**Study text:**

Re: Parallel INSERT (INTO ... SELECT ...)

From: Amit Kapila <amit(dot)kapila16(at)gmail(dot)com>
To: Greg Nancarrow <gregn4422(at)gmail(dot)com>
Cc: Amit Langote <amitlangote09(at)gmail(dot)com>, "Hou, Zhijie" <houzj(dot)fnst(at)cn(dot)fujitsu(dot)com>, PostgreSQL Hackers <pgsql-hackers(at)lists(dot)postgresql(dot)org>, vignesh C <vignesh21(at)gmail(dot)com>, David Rowley <dgrowleyml(at)gmail(dot)com>, Tom Lane <tgl(at)sss(dot)pgh(dot)pa(dot)us>, "Tsunakawa, Takayuki" <tsunakawa(dot)takay(at)fujitsu(dot)com>, "Tang, Haiying" <tanghy(dot)fnst(at)cn(dot)fujitsu(dot)com>
Subject: Re: Parallel INSERT (INTO ... SELECT ...)
Date: 2021-03-03 09:46:17
Message-ID: CAA4eK1LXHX3a+GrBTFcu6P5iw8mpQCDmT+wkWUH5FRf6xj4TmQ@mail.gmail.com
Views: Raw Message | Whole Thread | Download mbox | Resend email
Thread:
Lists: pgsql-hackers

On Wed, Mar 3, 2021 at 12:52 PM Greg Nancarrow <gregn4422(at)gmail(dot)com> wrote:
>
> On Tue, Mar 2, 2021 at 11:19 PM Amit Kapila <amit(dot)kapila16(at)gmail(dot)com> wrote:
> >
> > On Mon, Mar 1, 2021 at 9:08 AM Greg Nancarrow <gregn4422(at)gmail(dot)com> wrote:
>
> > 2.
> > /*
> > + * Prepare for entering parallel mode by assigning a
> > + * FullTransactionId, to be included in the transaction state that is
> > + * serialized in the parallel DSM.
> > + */
> > + (void) GetCurrentTransactionId();
> > + }
> >
> > Similar to the previous comment this also seems to indicate that we
> > require TransactionId for workers. If that is not the case then this
> > comment also needs to be modified.
> >
>
> I'll update to comment to remove the part about the serialization (as
> this always happens, not a function of the patch) and mention it is
> needed to avoid attempting to assign a FullTransactionId in
> parallel-mode.
>

Okay, but just use TransactionId in comments if there is a need, we
still don't use FullTransactionId for the heap.

> > 4.
> > * Assess whether it's feasible to use parallel mode for this query. We
> > * can't do this in a standalone backend, or if the command will try to
> > - * modify any data, or if this is a cursor operation, or if GUCs are set
> > - * to values that don't permit parallelism, or if parallel-unsafe
> > - * functions are present in the query tree.
> > + * modify any data using a CTE, or if this is a cursor operation, or if
> > + * GUCs are set to values that don't permit parallelism, or if
> > + * parallel-unsafe functions are present in the query tree.

**Task item:** Using the email on Parallel INSERT, explain why comments should say TransactionId instead of FullTransactionId where one is needed. Limit the explanation to one to three sentences.

**Excerpted records:**
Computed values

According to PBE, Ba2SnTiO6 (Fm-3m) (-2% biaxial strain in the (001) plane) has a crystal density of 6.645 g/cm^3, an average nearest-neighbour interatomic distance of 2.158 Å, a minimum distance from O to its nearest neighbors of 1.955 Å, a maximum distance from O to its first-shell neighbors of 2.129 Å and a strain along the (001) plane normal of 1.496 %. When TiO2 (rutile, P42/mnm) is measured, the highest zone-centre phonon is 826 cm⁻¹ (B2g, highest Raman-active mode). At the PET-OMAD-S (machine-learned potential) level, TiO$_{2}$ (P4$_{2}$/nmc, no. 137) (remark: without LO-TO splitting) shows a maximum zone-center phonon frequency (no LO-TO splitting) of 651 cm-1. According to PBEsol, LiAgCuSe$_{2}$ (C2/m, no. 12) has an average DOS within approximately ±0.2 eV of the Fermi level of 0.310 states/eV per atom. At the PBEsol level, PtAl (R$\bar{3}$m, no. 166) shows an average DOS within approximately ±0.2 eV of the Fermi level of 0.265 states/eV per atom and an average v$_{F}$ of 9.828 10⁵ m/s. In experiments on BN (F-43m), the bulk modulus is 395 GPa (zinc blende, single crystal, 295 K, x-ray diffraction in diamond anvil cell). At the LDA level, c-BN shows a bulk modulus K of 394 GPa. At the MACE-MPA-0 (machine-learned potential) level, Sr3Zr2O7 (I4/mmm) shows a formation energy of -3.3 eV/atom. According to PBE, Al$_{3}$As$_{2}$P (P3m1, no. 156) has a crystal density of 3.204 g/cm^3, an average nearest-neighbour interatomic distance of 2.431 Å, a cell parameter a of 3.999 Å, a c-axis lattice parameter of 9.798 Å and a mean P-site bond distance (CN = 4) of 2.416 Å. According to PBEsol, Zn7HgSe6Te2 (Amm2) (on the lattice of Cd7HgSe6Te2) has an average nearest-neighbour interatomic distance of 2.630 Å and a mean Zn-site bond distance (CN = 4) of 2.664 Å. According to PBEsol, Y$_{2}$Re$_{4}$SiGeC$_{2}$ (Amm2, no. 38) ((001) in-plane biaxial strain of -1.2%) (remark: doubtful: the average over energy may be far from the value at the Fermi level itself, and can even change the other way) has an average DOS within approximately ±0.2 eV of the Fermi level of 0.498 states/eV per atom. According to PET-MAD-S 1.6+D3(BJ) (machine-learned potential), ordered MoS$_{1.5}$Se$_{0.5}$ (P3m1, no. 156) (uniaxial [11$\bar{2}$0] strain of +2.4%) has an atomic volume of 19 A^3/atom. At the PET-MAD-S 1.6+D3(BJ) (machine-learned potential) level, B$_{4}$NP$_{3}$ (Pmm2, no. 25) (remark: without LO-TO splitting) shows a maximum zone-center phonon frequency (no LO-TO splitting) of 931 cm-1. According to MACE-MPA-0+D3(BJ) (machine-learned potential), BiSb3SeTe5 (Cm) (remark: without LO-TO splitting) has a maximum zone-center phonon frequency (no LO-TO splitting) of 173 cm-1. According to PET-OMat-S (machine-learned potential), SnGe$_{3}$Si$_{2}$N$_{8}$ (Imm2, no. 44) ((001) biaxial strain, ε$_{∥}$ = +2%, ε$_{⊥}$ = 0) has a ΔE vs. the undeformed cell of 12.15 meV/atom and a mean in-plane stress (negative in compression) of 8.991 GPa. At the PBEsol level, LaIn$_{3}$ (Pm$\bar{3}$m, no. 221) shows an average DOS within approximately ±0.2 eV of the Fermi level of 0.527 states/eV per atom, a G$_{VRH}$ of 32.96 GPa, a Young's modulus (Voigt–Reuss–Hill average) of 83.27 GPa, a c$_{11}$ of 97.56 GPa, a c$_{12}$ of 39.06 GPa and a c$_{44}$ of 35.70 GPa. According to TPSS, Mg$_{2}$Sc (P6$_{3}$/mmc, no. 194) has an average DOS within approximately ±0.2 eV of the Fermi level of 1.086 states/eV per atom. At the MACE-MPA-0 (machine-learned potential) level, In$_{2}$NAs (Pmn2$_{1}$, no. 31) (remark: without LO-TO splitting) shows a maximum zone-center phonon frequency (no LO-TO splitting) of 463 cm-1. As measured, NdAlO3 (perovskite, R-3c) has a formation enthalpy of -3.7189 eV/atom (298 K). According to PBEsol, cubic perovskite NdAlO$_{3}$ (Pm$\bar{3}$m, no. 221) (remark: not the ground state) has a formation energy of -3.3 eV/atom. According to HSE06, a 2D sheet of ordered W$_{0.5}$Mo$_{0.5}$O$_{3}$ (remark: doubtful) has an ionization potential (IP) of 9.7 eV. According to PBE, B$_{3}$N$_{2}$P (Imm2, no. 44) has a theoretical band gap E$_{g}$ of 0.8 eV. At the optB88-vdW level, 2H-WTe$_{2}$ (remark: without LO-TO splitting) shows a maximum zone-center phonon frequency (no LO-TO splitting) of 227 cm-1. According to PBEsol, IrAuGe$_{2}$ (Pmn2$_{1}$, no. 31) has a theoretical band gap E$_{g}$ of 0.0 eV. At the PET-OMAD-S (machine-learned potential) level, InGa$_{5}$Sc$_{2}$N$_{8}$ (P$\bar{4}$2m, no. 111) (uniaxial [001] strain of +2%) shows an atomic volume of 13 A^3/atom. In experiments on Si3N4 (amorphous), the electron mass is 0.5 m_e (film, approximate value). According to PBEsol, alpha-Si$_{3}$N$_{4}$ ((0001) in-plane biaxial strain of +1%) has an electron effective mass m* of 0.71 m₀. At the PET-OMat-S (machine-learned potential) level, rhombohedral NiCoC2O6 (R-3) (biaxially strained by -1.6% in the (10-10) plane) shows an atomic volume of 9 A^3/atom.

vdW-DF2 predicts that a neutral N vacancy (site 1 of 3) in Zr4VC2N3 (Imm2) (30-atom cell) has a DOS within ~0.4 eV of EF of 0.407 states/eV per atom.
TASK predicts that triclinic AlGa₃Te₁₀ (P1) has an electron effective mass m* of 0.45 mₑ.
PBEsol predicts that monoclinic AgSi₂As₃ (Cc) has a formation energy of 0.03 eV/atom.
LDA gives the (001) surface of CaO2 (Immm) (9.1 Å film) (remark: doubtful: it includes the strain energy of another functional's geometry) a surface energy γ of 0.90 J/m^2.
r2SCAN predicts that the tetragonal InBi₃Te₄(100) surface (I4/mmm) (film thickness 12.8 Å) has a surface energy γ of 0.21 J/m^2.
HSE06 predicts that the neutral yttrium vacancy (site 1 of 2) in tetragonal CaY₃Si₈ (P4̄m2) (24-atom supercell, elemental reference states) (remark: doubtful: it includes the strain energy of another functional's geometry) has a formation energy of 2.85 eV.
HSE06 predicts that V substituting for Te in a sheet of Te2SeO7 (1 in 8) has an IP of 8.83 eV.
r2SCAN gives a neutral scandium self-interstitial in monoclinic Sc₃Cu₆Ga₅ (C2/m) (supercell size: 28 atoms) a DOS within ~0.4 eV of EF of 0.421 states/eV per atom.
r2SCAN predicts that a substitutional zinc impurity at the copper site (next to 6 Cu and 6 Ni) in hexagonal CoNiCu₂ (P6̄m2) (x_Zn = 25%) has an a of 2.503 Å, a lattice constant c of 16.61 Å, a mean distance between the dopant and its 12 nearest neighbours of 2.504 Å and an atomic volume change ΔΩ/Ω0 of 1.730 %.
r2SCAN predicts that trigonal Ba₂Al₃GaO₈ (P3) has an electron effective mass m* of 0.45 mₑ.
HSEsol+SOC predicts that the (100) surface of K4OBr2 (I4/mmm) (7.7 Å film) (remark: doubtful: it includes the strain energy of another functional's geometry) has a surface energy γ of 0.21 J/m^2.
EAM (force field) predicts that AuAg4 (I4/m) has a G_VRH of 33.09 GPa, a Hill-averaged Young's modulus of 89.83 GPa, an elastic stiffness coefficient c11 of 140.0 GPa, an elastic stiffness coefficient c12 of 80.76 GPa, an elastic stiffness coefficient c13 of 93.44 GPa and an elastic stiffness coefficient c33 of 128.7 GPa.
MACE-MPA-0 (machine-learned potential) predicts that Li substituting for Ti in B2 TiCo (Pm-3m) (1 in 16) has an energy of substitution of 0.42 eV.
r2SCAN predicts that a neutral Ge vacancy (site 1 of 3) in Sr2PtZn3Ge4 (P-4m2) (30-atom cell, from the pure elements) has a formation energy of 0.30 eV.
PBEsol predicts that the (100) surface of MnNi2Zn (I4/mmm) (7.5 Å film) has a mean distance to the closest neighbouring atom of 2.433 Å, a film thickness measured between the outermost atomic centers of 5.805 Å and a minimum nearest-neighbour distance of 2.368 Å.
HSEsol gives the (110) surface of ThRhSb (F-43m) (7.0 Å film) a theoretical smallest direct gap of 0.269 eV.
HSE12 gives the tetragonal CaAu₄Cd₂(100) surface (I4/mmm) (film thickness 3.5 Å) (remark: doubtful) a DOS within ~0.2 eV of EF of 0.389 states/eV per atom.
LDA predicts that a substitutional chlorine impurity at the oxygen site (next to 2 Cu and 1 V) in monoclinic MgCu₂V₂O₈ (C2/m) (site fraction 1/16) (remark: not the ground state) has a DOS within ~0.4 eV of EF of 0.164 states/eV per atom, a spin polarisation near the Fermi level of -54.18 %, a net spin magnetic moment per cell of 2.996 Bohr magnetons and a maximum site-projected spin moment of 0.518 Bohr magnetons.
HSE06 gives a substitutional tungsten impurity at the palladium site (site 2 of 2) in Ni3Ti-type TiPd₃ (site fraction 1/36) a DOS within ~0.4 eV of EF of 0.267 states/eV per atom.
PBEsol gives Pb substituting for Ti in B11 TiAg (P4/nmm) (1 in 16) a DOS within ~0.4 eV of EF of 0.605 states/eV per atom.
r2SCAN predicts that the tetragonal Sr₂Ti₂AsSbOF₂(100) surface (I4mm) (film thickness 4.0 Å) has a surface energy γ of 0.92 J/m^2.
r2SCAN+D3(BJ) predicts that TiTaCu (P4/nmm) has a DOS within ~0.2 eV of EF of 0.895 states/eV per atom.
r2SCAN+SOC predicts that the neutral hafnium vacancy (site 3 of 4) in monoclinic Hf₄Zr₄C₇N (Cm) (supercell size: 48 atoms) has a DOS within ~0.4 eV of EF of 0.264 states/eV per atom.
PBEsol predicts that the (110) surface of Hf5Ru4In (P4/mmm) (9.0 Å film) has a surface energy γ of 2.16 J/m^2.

**Result of the exercise:** Comments should use TransactionId because FullTransactionId is still not used for the heap.